One Star

Performance tMap lookup vs tJoin

Hi, can someone help?
In Ab Initio, when the main stream is big and the lookup stream is very small, somehow it is 1:20. Lookup will get better performance.
when the main stream and the lookup stream is the same or similiar size, use Join will get better performance.
Will it be the same creteria in Talend between tJoin and tMap?
Much appreciated.
6 REPLIES
Moderator

Re: Performance tMap lookup vs tJoin

Hi,
No, you can use tMap all the time.
If you have the MPx Edition, you can also go for tFileScaleJoin
Benjamin
One Star

Re: Performance tMap lookup vs tJoin

Thanks for your informaiton. But how is the performance when the income and lookup string have similiar size?
For example 10 millison records in income string and 10 m records in lookup string
One Star

Re: Performance tMap lookup vs tJoin

I have the same issue. My lookup is ~800K rows and input is 1.8M. Talend basically chokes up on this, never completes and runs out of memory.
I use tMap.
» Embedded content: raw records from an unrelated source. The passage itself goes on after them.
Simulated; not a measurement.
{"subject": "The ideal tensile strength of the Σ7 (321)[-111] symmetric tilt boundary of W (bcc), with Ni in place of W", "series": ["Tensile strength of the Σ7 (321)[-111] symmetric tilt boundary of W (bcc) with guests, at 2.7 atoms per nm²", "Tensile strength of grain boundaries of W (bcc) with Ni"], "method": "Plane-wave PAW DFT in VASP 6.6.1 (our patched build r10), at 0 K, without vibrations or spin–orbit coupling. A periodic bicrystal is stretched along its boundaries' normal, with its width held at the bulk's and no shear strain, and its atoms are relaxed at each step. The strength is the highest normal stress on that path. r²SCAN, PBEsol and RPBE each have a path of their own, on their own lattice and with their own random shaking. The cell is too small for a crack or a dislocation to start locally, so this is an ideal strength, far above a real one. The cell has 60 sites, is 5.5 Å across at its narrowest, and has two equivalent boundaries about 13 Å apart. Their starting form was proposed by a search on potentials, relaxed by DFT in our DFT code, and scaled to VASP's lattice. Strains count from that clean cell's height. Each boundary has one Ni atom for every 0.38 nm², started at the site that was lowest for it in a wider cell, though another may be lower at this coverage. Whether so much would gather there isn't tested. A large guest's path starts compressed, and that of a small one on a site may start stretched. The clean boundary is pulled in the same cell, which may be wider than its smallest repeat, and so weaker. The steps are of 3% strain, until the stress has fallen by a fifth, or for three steps after its highest. Two more, of 1.5% and 0.75%, then start from the highest point so far. Each step's start is shaken by 0.02 Å, and relaxed without symmetry, by an optimiser of ours, to 0.008 eV/Å, or until its stress is 30% under the highest. So a stress that is marked as not fully relaxed shows only where we stopped, and might have fallen to nothing. No test for saddles follows, and the highest point usually lies slightly past an instability. The datasets are Ni and W_sv, the cutoff is 450 eV, and the Gaussian smearing is 0.15 eV. The bicrystal's mesh is 5×4×1. Stresses are corrected for the basis's own (Pulay) stress, which was found from the bulk's energies, and is +0.1 GPa in r²SCAN. The k-points that are listed for the lattice's runs are counted before the crystal's symmetry reduced them. The paths have no spin. r²SCAN's highest point is also solved from a start with parallel moments on its transition metals, though a rough first run in PBEsol can remove weak ones.", "known_errors": "In our tests, other shaking and a finer k-mesh changed 15 strengths of six boundaries by a median 2%, but one by over 10% (Cu with Bi), and moved Cu's stresses before the peak by up to 9% of its strength. Merely rerunning an Ir boundary that rearranges changed its strength by up to 12%. Nine of ten highest points that we tested in PBEsol were saddles, which gave way when nudged. An earlier step that held was 2 to 6% lower, or 13% in Cu with Bi. Doubling the cell's narrow side lowered the strength of Mo's Σ5 (310) by 11%, and made the Σ3 (111) of Mo and W give way sooner too, but didn't change that of NiAl's Σ5 (310). A second code, our DFT code, with the unstretched cell's height and shear relaxed, gave seven r²SCAN strengths from 5% lower to 0.5% higher.", "lab_check": "The lab check of the sign of a guest's effect on this strength is pending.", "the_clean_boundary": {"strain_percent_and_stress_GPa": {"r²SCAN": [[0.0, -0.2], [3.0, 11.9], [6.0, 21.7], [9.0, 29.0], [10.5, 31.8], [11.25, 33.0], [12.0, 18.4, "not fully relaxed"]], "PBEsol": [[0.0, -0.1], [3.0, 12.0], [6.0, 21.9], [9.0, 29.3], [10.5, 32.1], [11.25, 33.1], [12.0, 16.7, "not fully relaxed"]], "RPBE": [[0.0, -0.4], [3.0, 10.8], [6.0, 19.8], [9.0, 26.5], [10.5, 28.9], [11.25, 20.1, "not fully relaxed"], [12.0, 14.9, "not fully relaxed"]]}, "strength_GPa": {"r²SCAN": 33.0, "PBEsol": 33.1, "RPBE": 28.9}, "r²SCAN_at_the_highest_stress": {"mean_sideways_stress_GPa": 18.9, "shear_stress_on_the_plane_GPa": 0.0}, "r²SCAN_structures": {"most_stretched_bond": {"atoms": "W–W", "length_A": {"at_0_percent": 2.84, "at_the_highest_stress": 3.27}, "its_nearer_atom_from_a_boundary_A": 0.7}, "roomiest_hole": {"at_0_percent": {"radius_to_the_nearest_nucleus_A": 2.1, "that_atom's_first_distance_from_a_boundary_A": 1}, "at_the_highest_stress": {"radius_to_the_nearest_nucleus_A": 2.4, "that_atom's_first_distance_from_a_boundary_A": 1}, "at_12_percent_not_fully_relaxed": {"radius_to_the_nearest_nucleus_A": 2.7, "that_atom's_first_distance_from_a_boundary_A": 2}}, "largest_sideways_slip_between_neighbours_A": {"at_the_highest_stress": 0.2, "at_12_percent_not_fully_relaxed": 1.4}}}, "the_boundary_with_Ni": {"strain_percent_and_stress_GPa": {"r²SCAN": [[0.0, 7.0], [3.0, 17.4], [6.0, 25.5], [9.0, 31.5], [9.75, 32.6], [10.5, 21.9, "not fully relaxed"], [12.0, 21.6, "not fully relaxed"]], "PBEsol": [[0.0, 7.0], [3.0, 17.5], [6.0, 25.8], [9.0, 31.9], [9.75, 33.0], [10.5, 22.2, "not fully relaxed"], [12.0, 21.5, "not fully relaxed"]], "RPBE": [[0.0, 5.8], [3.0, 15.4], [6.0, 23.0], [9.0, 28.4], [9.75, 29.2], [10.5, 19.8, "not fully relaxed"], [12.0, 19.5, "not fully relaxed"]]}, "strength_GPa": {"r²SCAN": 32.6, "PBEsol": 33.0, "RPBE": 29.2}, "r²SCAN_at_the_highest_stress": {"mean_sideways_stress_GPa": 19.1, "shear_stress_on_the_plane_GPa": 0.0}, "r²SCAN_structures": {"most_stretched_bond": {"atoms": "Ni–W", "length_A": {"at_0_percent": 2.8, "at_the_highest_stress": 3.67}, "its_nearer_atom_from_a_boundary_A": 0.7}, "roomiest_hole": {"at_0_percent": {"radius_to_the_nearest_nucleus_A": 2.0, "that_atom's_first_distance_from_a_boundary_A": 1}, "at_the_highest_stress": {"radius_to_the_nearest_nucleus_A": 2.3, "that_atom's_first_distance_from_a_boundary_A": 1}, "at_12_percent_not_fully_relaxed": {"radius_to_the_nearest_nucleus_A": 2.7, "that_atom's_first_distance_from_a_boundary_A": 1}}, "largest_sideways_slip_between_neighbours_A": {"at_the_highest_stress": 0.9, "at_12_percent_not_fully_relaxed": 1.5}}}, "result": {"strength_GPa": {"r²SCAN": 32.6, "PBEsol": 33.0, "RPBE": 29.2}, "change_from_the_clean_boundary_percent": {"r²SCAN": -1.2, "PBEsol": -0.1, "RPBE": 1.1}, "agreement": "The methods span 12% of the highest strength. In r²SCAN, PBEsol and RPBE it's within 10% of the clean boundary, which is too close to tell."}, "structure": {"about": "The bicrystal at its highest stress, relaxed in r²SCAN, in Cartesian Å. Its boundaries began near 0.5 and 0.0 of its height.", "cell": [[5.496, 0.0, 0.0], [1.832, 6.855, 0.0], [0.0, 0.0, 28.564]], "atoms": ["W 2.44 3.47 1.39", "W 7.07 5.89 2.36", "W 1.60 1.53 3.31", "W 6.18 3.97 4.18", "W 5.28 6.43 5.12", "W 2.55 2.04 6.05", "W 1.64 4.49 6.95", "W 1.65 0.10 7.88", "W 6.25 2.55 8.81", "W 5.35 5.00 9.71", "W 2.59 0.62 10.65", "W 1.74 3.05 11.59", "W 6.21 5.55 12.45", "W 0.84 1.26 13.66", "W 4.89 3.40 15.67", "W 0.26 0.98 16.64", "W 5.73 5.34 17.59", "W 1.15 2.90 18.46", "W 2.05 0.43 19.40", "W 4.78 4.83 20.33", "W 5.69 2.38 21.23", "W 5.68 6.77 22.16", "W 1.08 4.32 23.09", "W 1.98 1.87 23.99", "W 4.74 6.25 24.93", "W 5.59 3.82 25.87", "W 1.12 1.32 26.74", "W 6.49 5.61 27.95", "W 3.32 0.90 0.64", "W 5.15 3.48 1.35", "W 4.32 5.90 2.36", "W 4.36 1.53 3.27", "W 3.44 3.97 4.18", "W 2.54 6.43 5.12", "W 5.29 2.03 6.04", "W 4.40 4.49 6.96", "W 4.40 0.09 7.89", "W 3.50 2.55 8.81", "W 2.60 5.00 9.71", "W 5.34 0.61 10.67", "W 4.49 3.03 11.60", "W 3.48 5.52 12.34", "W 3.56 1.19 13.55", "W 4.01 5.97 14.92", "W 2.19 3.39 15.63", "W 3.01 0.97 16.64", "W 2.97 5.34 17.55", "W 3.89 2.90 18.46", "W 4.79 0.44 19.40", "W 2.04 4.84 20.32", "W 2.94 2.38 21.24", "W 2.93 6.78 22.17", "W 3.83 4.32 23.09", "W 4.73 1.87 23.99", "W 2.00 6.26 24.95", "W 2.84 3.84 25.88", "W 3.85 1.35 26.62", "W 3.77 5.68 27.84", "Ni 6.68 5.82 15.18", "Ni 0.65 1.05 0.90"]}, "run_times": ["r²SCAN stresses of the perfect crystal, for its lattice, in VASP (1 atoms): 92 s on 16 vCPUs (Intel Xeon).", "PBEsol stresses of the perfect crystal, for its lattice, in VASP (1 atoms): 43 s on 16 vCPUs (AMD EPYC).", "RPBE stresses of the perfect crystal, for its lattice, in VASP (1 atoms): 62 s on 16 vCPUs (AMD EPYC).", "r²SCAN relaxation in VASP, 14 runs (60 atoms): 1,198 to 9,586 s each on 32 vCPUs (AMD EPYC, Intel Xeon).", "r²SCAN single point from other starting moments in VASP, 2 runs (60 atoms): 1,811 to 2,154 s each on 32 vCPUs (AMD EPYC).", "PBEsol relaxation in VASP, 14 runs (60 atoms): 776 to 3,642 s each on 32 vCPUs (AMD EPYC, Intel Xeon).", "RPBE relaxation in VASP, 14 runs (60 atoms): 968 to 3,283 s each on 32 vCPUs (AMD EPYC, Intel Xeon)."]}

of spins (⟨S²⟩ is 0.88 in ωB97M-V), so the pure singlet's gap may differ much. It's probably about twice as large."}}, "starts_relaxed": {"by the learned potential": 18, "by DFT": 10}, "in_ωB97X-D3(BJ)": {"parts": [{"part": "Zr", "count": 1, "Hirshfeld_charge_e": 0.42, "Hirshfeld_spin": 1.93}, {"part": "Cl", "count": 1, "distances_Å": {"Zr–Cl": 2.351}, "Hirshfeld_charge_e": -0.24, "Hirshfeld_spin": 0.03}, {"part": "I", "count": 1, "distances_Å": {"Zr–I": 2.681}, "Hirshfeld_charge_e": -0.19, "Hirshfeld_spin": 0.04}], "angles_degrees": {"Cl–Zr–I": [149]}, "zero_point_energy_eV": 0.041, "harmonic_wavenumbers_cm⁻¹": "35 226 393", "atoms_Å": "Zr 0.000 0.000 0.000; Cl -2.153 -0.006 0.944; I 1.824 -1.204 -1.553"}}, {"species": "ZrClI⁺", "spin": "doublet", "⟨S²⟩_in_ωB97M-V": 0.75, "spins_relaxed": ["doublet", "quartet"], "starts_relaxed": {"by the learned potential": 40, "by DFT": 10}, "in_ωB97X-D3(BJ)": {"parts": [{"part": "Zr", "count": 1, "Hirshfeld_charge_e": 0.94, "Hirshfeld_spin": 0.99}, {"part": "Cl", "count": 1, "distances_Å": {"Zr–Cl": 2.25}, "Hirshfeld_charge_e": -0.04, "Hirshfeld_spin": 0.01}, {"part": "I", "count": 1, "distances_Å": {"Zr–I": 2.569}, "Hirshfeld_charge_e": 0.1, "Hirshfeld_spin": 0.0}], "angles_degrees": {"Cl–Zr–I": [111]}, "zero_point_energy_eV": 0.052, "harmonic_wavenumbers_cm⁻¹": "77 293 470", "atoms_Å": "Zr 0.000 0.000 0.000; Cl -2.073 -0.681 0.547; I 1.174 -1.704 -1.524"}}, {"species": "ZrClI⁻", "spin": "doublet", "⟨S²⟩_in_ωB97M-V": 0.76, "spins_relaxed": ["doublet", "quartet"], "electronic_energies_of_other_low_spins_over_this_one_eV": {"quartet": {"ωB97M-V": 0.29, "PBE0-D3(BJ)": -0.09, "r²SCAN-D4": -0.03, "B2GP-PLYP-D3(BJ)": 0.24}}, "starts_relaxed": {"by the learned potential": 40, "by DFT": 16}, "in_ωB97X-D3(BJ)": {"parts": [{"part": "Zr", "count": 1, "Hirshfeld_charge_e": -0.25, "Hirshfeld_spin": 0.99}, {"part": "Cl", "count": 1, "distances_Å": {"Zr–Cl": 2.405}, "Hirshfeld_charge_e": -0.37, "Hirshfeld_spin": 0.01}, {"part": "I", "count": 1, "distances_Å": {"Zr–I": 2.75}, "Hirshfeld_charge_e": -0.38, "Hirshfeld_spin": 0.01}], "angles_degrees": {"Cl–Zr–I": [179]}, "zero_point_energy_eV": 0.037, "harmonic_wavenumbers_cm⁻¹": "40 40 185 340", "atoms_Å": "Zr 0.000 0.000 0.000; Cl -2.005 0.535 1.216; I 2.279 -0.601 -1.418"}}], "notes_on_the_results": {"doubts": ["The spin–orbit shift, which is only rough for a transition metal's ions, is 0.49 eV for e⁻ + ZrClI → ZrCl + I⁺ + 2 e⁻.", "The methods disagree on the spin of ZrClI⁻: the quartet is lower in PBE0-D3(BJ) and r²SCAN-D4, by up to 0.09 eV. The relaxed ZrClI⁻ is taken as the doublet in every method.", "The doublet of ZrI lies too close to its quartet to be sure of its spin.", "In the reference determinant of B2GP-PLYP-D3(BJ), ZrI⁻ is a mixture of spins (⟨S²⟩ is 2.24, against 2.00 for a pure triplet), which makes B2GP-PLYP-D3(BJ) less sure.", "The doublet of ZrCl lies too close to its quartet to be 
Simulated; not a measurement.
{"formula": "ZrNbGa6", "space_group": "P4/mmm", "property": "Bader charges", "method": {"name": "r²SCAN, with Bader's analysis of the density", "program": "our DFT code", "known_error": "In our tests on over 100 crystals, our DFT code's and VASP's mean charges of an element differed by 0.01 e in the median, and by about 0.3 e at most, in perchlorates, where our DFT code's match a calculation with all the electrons."}, "notes": ["Sites are numbered by element in the order of the structure's list, and are given only where an element's atoms differ by 0.05 e or more.", "A Bader charge is not an oxidation state: in a salt it's usually smaller, and in an alloy it also counts how the atoms share the space.", "Our own script averages the atoms' charges, and gives any maximum of the density on a bond between two like atoms of a non-metal or metalloid to those atoms.", "Electrons between the atoms, as in an electride, count as an atom's unless the density has a maximum there."], "values": {"mean_charges_e": {"Zr": 1.25, "Nb": 0.71, "Ga": -0.33}, "charges_of_unlike_sites_e": {"Ga1": -0.27, "Ga2": -0.5, "Ga3": -0.3}, "mean_basin_volumes_Å3": {"Zr": 14.7, "Nb": 16.1, "Ga": 16.7}}, "structure": {"cell": {"a": 3.83, "c": 8.944}, "sites": [["Zr", "1a", 0, 0, 0], ["Nb", "1d", 0.5, 0.5, 0.5], ["Ga", "1b", 0, 0, 0.5], ["Ga", "1c", 0.5, 0.5, 0], ["Ga", "4i", 0, 0.5, 0.2556]], "relaxed_in": "r²SCAN", "starting_structure": "a calculated one, made by putting other elements into a structure from the Materials Project or the Crystallography Open Database and relaxing it with the learned potential PET-OMat"}, "ground_state": {"method": "r²SCAN", "program": "our DFT code", "energy_above_hull_meV_per_atom": 4, "magnetic_order": "none"}, "run_times": {"this_property": ["Our DFT code, r²SCAN single point with Bader charges (8 atoms, 648 k-points): 18 s on 4 vCPUs (AMD EPYC)."]}}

I enabled Store temp data on disk, set Xmx 4GB to no avail. Talend runs out of heap memory or GC runs out of memory.
I am kind of out of options.
Any suggestions, Talend folks?
Peter.
One Star

Re: Performance tMap lookup vs tJoin

Hi Guys,
If you've tried this already then please ignore it, but in my experience with other DI tools we always preprocessed large lookup files so that they contained only the data we required for the downstream process, thus making more effective use of the memory available and not having to store data to disk. In some cases by examining the two files and what was needed from each we actually made the file with more rows the lookup, because we needed much less data from it. It may be that you need all the data from both the files but it's always worth checking when you are dealing with large volumes.
That said, there do seem to be a number of examples including this one, where Talend could benefit from a serial(sorted) joiner component/method as well as a lookup method!
Regards,
Rick
Moderator

Re: Performance tMap lookup vs tJoin

Hi,
in order not to have out of memory, you can:
With talend open studio
-(with database as source) activate stream/cursor mode on tdbinput
-load in lookup only used columns
-filter lookup rows before going into the tmap
-activate store on disk option on the tmap
-use ELT mode to make the database perform the join
-use a 64bits jvm and allocate more than 4go
With talend integration suite MPx edition (parallelelisation version)
-use tFileScaleJoin which performs a parallel sorted join/lookup (equivalent to parallel join in abinitio)
-use hadoop patterns to perform a distributed join/lookup
benjamin
One Star

Re: Performance tMap lookup vs tJoin

Thanks a lot guys